*Exercise instructions*: Give back exactly the lines of the material below that start at the line containing "tetragonal SrMnAsBi (I4/mmm, tetragonal)" and end at the line containing "Ni7Au (Fm-3m) /", and no others.
-----
monoclinic WZrGe2Si2 (C2, monoclinic) / PET-OMat-S (machine-learned potential) / G_VRH: 103.4 GPa / E_VRH: 251.7 GPa / Hill-averaged Poisson ratio: 0.217 / polycrystalline longitudinal sound velocity: 5.870 km/s / polycrystalline transverse sound velocity: 3.529 km/s / Debye temperature from elastic constants: 462.3 K
orthorhombic TiHfCuAs3 (Pmm2, orthorhombic) / PET-OMat-S (machine-learned potential) / G_VRH: 40.07 GPa / E_VRH: 107.1 GPa / Hill-averaged Poisson ratio: 0.336 / polycrystalline longitudinal sound velocity: 4.444 km/s / polycrystalline transverse sound velocity: 2.208 km/s / Debye temperature from elastic constants: 285.1 K
Al4P2AsSb (Cm) / PET-OMAD-S (machine-learned potential) / G_VRH: 35.90 GPa / E_VRH: 91.82 GPa / Hill-averaged Poisson ratio: 0.279 / empirically predicted hardness HV: 5.420 GPa / polycrystalline longitudinal sound velocity: 5.943 km/s / polycrystalline transverse sound velocity: 3.290 km/s
tetragonal Al2BiLaO6 (P4/mmm, tetragonal) / DFT (PBE) / G_VRH: 121.4 GPa / E_VRH: 300.4 GPa / C11: 317.0 GPa / C12: 127.6 GPa / C13: 126.7 GPa
alpha-magnesium dichloride (R-3m, rhombohedral) / r2SCAN+D4 / G_VRH: 13.14 GPa / E_VRH: 32.88 GPa / C11: 76.90 GPa / C12: 19.10 GPa / C13: 6.56 GPa
orthorhombic Ag7Zn (Pmm2, orthorhombic) / MACE-MPA-0 (machine-learned potential) / G_VRH: 23.58 GPa / E_VRH: 64.30 GPa
tetragonal ordered Ge0.25Si0.75 (P-4m2, tetragonal) / DFT (PBE) / G_VRH: 59.63 GPa / E_VRH: 143.9 GPa / C11: 169.7 GPa / C12: 25.35 GPa / C13: 51.53 GPa
trigonal Ga5BAs6 (P3m1, trigonal) / DFT (r2SCAN) / G_VRH: 50.49 GPa / E_VRH: 124.7 GPa / C11: 146.7 GPa / C12: 46.64 GPa / C13: 36.23 GPa
trigonal ordered Sn1.5Ge0.5C (P3m1, trigonal) / PET-OMat-S (machine-learned potential) / G_VRH: 34.22 GPa / E_VRH: 88.96 GPa / C11: 113.9 GPa / C12: 37.14 GPa / C13: 60.32 GPa / C33: 133.6 GPa
gamma-molybdenum monocarbide / SevenNet-0 (machine-learned potential) / G_VRH: 135.9 GPa / E_VRH: 361.3 GPa / C11: 469.3 GPa / C12: 258.9 GPa / C13: 262.2 GPa / C33: 725.9 GPa
cinnabar-type mercuric telluride / optB88-vdW / G_VRH: 11.57 GPa / E_VRH: 29.70 GPa / C11: 36.05 GPa / C12: 10.31 GPa / C13: 18.28 GPa / C33: 44.15 GPa [experiment: HgTe (F-43m): shear modulus = 14.6 GPa (290 K, Hill average from single-crystal stiffnesses), Young's modulus = 39.4 GPa (290 K, Hill average from single-crystal stiffnesses)]
orthorhombic WHfSi4 (F222, orthorhombic) / MACE-MPA-0 (machine-learned potential) / G_VRH: 111.3 GPa / E_VRH: 278.7 GPa / Hill-averaged Poisson ratio: 0.251 / polycrystalline longitudinal sound velocity: 6.140 km/s / polycrystalline transverse sound velocity: 3.538 km/s / Debye temperature from elastic constants: 476.7 K
triclinic HgCuAg2As2S6 (P1, triclinic) / PET-OMat-S (machine-learned potential) / G_VRH: 14.26 GPa / E_VRH: 37.29 GPa / Hill-averaged Poisson ratio: 0.308 / polycrystalline longitudinal sound velocity: 3.178 km/s / polycrystalline transverse sound velocity: 1.675 km/s / Debye temperature from elastic constants: 197.8 K
hexagonal Na2S (sodium sulphide) (P63/mmc, hexagonal) / PBE+D4 / G_VRH: 9.23 GPa / E_VRH: 25.12 GPa / C11: 53.68 GPa / C12: 47.86 GPa / C13: 15.05 GPa
tetragonal SrMnAsBi (I4/mmm, tetragonal) / PET-OMat-S (machine-learned potential) / G_VRH: 20.95 GPa / E_VRH: 43.86 GPa / C11: 57.50 GPa / C12: 1.97 GPa / C13: 3.97 GPa / C33: 22.59 GPa
monoclinic PdNiGeSi (Pm, monoclinic) / MACE-MPA-0 (machine-learned potential) / G_VRH: 56.38 GPa / E_VRH: 148.8 GPa
Ni7Au (Fm-3m) / EAM (force field) / G_VRH: 69.46 GPa / E_VRH: 183.2 GPa / C11: 221.7 GPa / C12: 141.9 GPa / C44: 100.6 GPa / Hill-averaged Poisson ratio: 0.319
TaVMo2P4 (Pmm2) / PET-OMat-S (machine-learned potential) / G_VRH: 123.4 GPa / E_VRH: 304.4 GPa / Hill-averaged Poisson ratio: 0.234 / polycrystalline longitudinal sound velocity: 6.744 km/s / polycrystalline transverse sound velocity: 3.975 km/s / Debye temperature from elastic constants: 537.1 K
trigonal Ga2AlN3 (P3m1, trigonal) / DFT (r2SCAN) / G_VRH: 118.4 GPa / E_VRH: 297.1 GPa / C11: 397.8 GPa / C12: 120.8 GPa / C13: 86.27 GPa
orthorhombic ordered Cd0.25Mg0.75Se0.25Te0.75 (Pmm2, orthorhombic) / MACE-MPA-0 (machine-learned potential) / G_VRH: 12.73 GPa / E_VRH: 34.15 GPa / Hill-averaged Poisson ratio: 0.342 / polycrystalline longitudinal sound velocity: 3.611 km/s / polycrystalline transverse sound velocity: 1.771 km/s / Debye temperature from elastic constants: 184.4 K
trigonal ordered GaSe0.75S0.25 (P3m1, trigonal) / SevenNet-l3i5+D3(BJ) (machine-learned potential) / G_VRH: 14.32 GPa / E_VRH: 37.92 GPa / C11: 87.05 GPa / C12: 38.28 GPa / C13: 13.36 GPa / C33: 45.55 GPa
rhombohedral Mn2PBr (R-3m, rhombohedral) / SevenNet-0 (machine-learned potential) (remark: not the ground state) / G_VRH: 17.04 GPa / E_VRH: 46.86 GPa / C11: 109.5 GPa / C12: 52.92 GPa / C13: 32.81 GPa / C33: 106.8 GPa
tetragonal ordered In0.5Ga0.5Se (P4/mmm, tetragonal) / SevenNet-l3i5 (machine-learned potential) / G_VRH: 20.68 GPa / E_VRH: 54.07 GPa / C11: 72.57 GPa / C12: 39.86 GPa / C13: 27.26 GPa / C33: 87.64 GPa
TiN (titanium mononitride) / SevenNet-0 (machine-learned potential) / G_VRH: 144.3 GPa / E_VRH: 372.6 GPa / C11: 645.1 GPa / C12: 122.0 GPa / C44: 94.76 GPa / Hill-averaged Poisson ratio: 0.290 [experiment: shear modulus = 210 GPa (polycrystal, 298 K), Young's modulus = 350 GPa, C11 = 625 GPa (cubic), C12 = 165 GPa (cubic), C44 = 163 GPa (cubic), Poisson's ratio = 0.25]
cubic InB3N4 (P-43m, cubic) / GFN1-xTB (tight binding) / G_VRH: 123.7 GPa / E_VRH: 318.4 GPa / C11: 382.6 GPa / C12: 182.5 GPa / C44: 142.6 GPa / Hill-averaged Poisson ratio: 0.287
In3PAsSb (P3m1) / SevenNet-l3i5 (machine-learned potential) / G_VRH: 19.88 GPa / E_VRH: 51.55 GPa / C11: 69.61 GPa / C12: 29.03 GPa / C13: 25.76 GPa / C33: 80.67 GPa
L12 Ir3Ta / PET-OMat-S (machine-learned potential) / G_VRH: 200.2 GPa / E_VRH: 493.6 GPa / C11: 501.9 GPa / C12: 210.6 GPa / C44: 247.8 GPa / Hill-averaged Poisson ratio: 0.233
trigonal Au3CsSe2 (P-3m1, trigonal) / MACE-MPA-0 (machine-learned potential) / G_VRH: 3.05 GPa / E_VRH: 8.02 GPa / C11: 15.44 GPa / C12: 8.30 GPa / C13: 5.76 GPa / C33: 5.86 GPa
tellurium-I / RPBE+D3 / G_VRH: 16.51 GPa / E_VRH: 39.77 GPa / C11: 33.76 GPa / C12: 6.73 GPa / C13: 19.22 GPa / C33: 63.95 GPa [experiment: shear modulus = 16 GPa (trigonal), Young's modulus = 40 GPa (hexagonal), C11 = 33 GPa, C12 = 9 GPa (single crystal, 293 K, ultrasonic), C13 = 25.7 GPa (single crystal), C33 = 72.2 GPa (single crystal, 295 K, sound velocity)]
rhombohedral MoWHfC2 (R3m, rhombohedral) / PET-OMat-S (machine-learned potential) / G_VRH: 123.0 GPa / E_VRH: 313.0 GPa / C11: 405.4 GPa / C12: 122.6 GPa / C13: 151.9 GPa / C33: 400.6 GPa
orthorhombic BiNbO4 (bismuth niobate) (Cmmm, orthorhombic) / PET-OMAD-S (machine-learned potential) / G_VRH: 59.99 GPa / E_VRH: 159.3 GPa
trigonal AlBaSiH (P3m1, trigonal) / rVV10 / G_VRH: 38.01 GPa / E_VRH: 90.89 GPa / C11: 123.3 GPa / C12: 29.34 GPa / C13: 23.92 GPa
-----
*Task solution*:
tetragonal SrMnAsBi (I4/mmm, tetragonal) / PET-OMat-S (machine-learned potential) / G_VRH: 20.95 GPa / E_VRH: 43.86 GPa / C11: 57.50 GPa / C12: 1.97 GPa / C13: 3.97 GPa / C33: 22.59 GPa
monoclinic PdNiGeSi (Pm, monoclinic) / MACE-MPA-0 (machine-learned potential) / G_VRH: 56.38 GPa / E_VRH: 148.8 GPa
Ni7Au (Fm-3m) / EAM (force field) / G_VRH: 69.46 GPa / E_VRH: 183.2 GPa / C11: 221.7 GPa / C12: 141.9 GPa / C44: 100.6 GPa / Hill-averaged Poisson ratio: 0.319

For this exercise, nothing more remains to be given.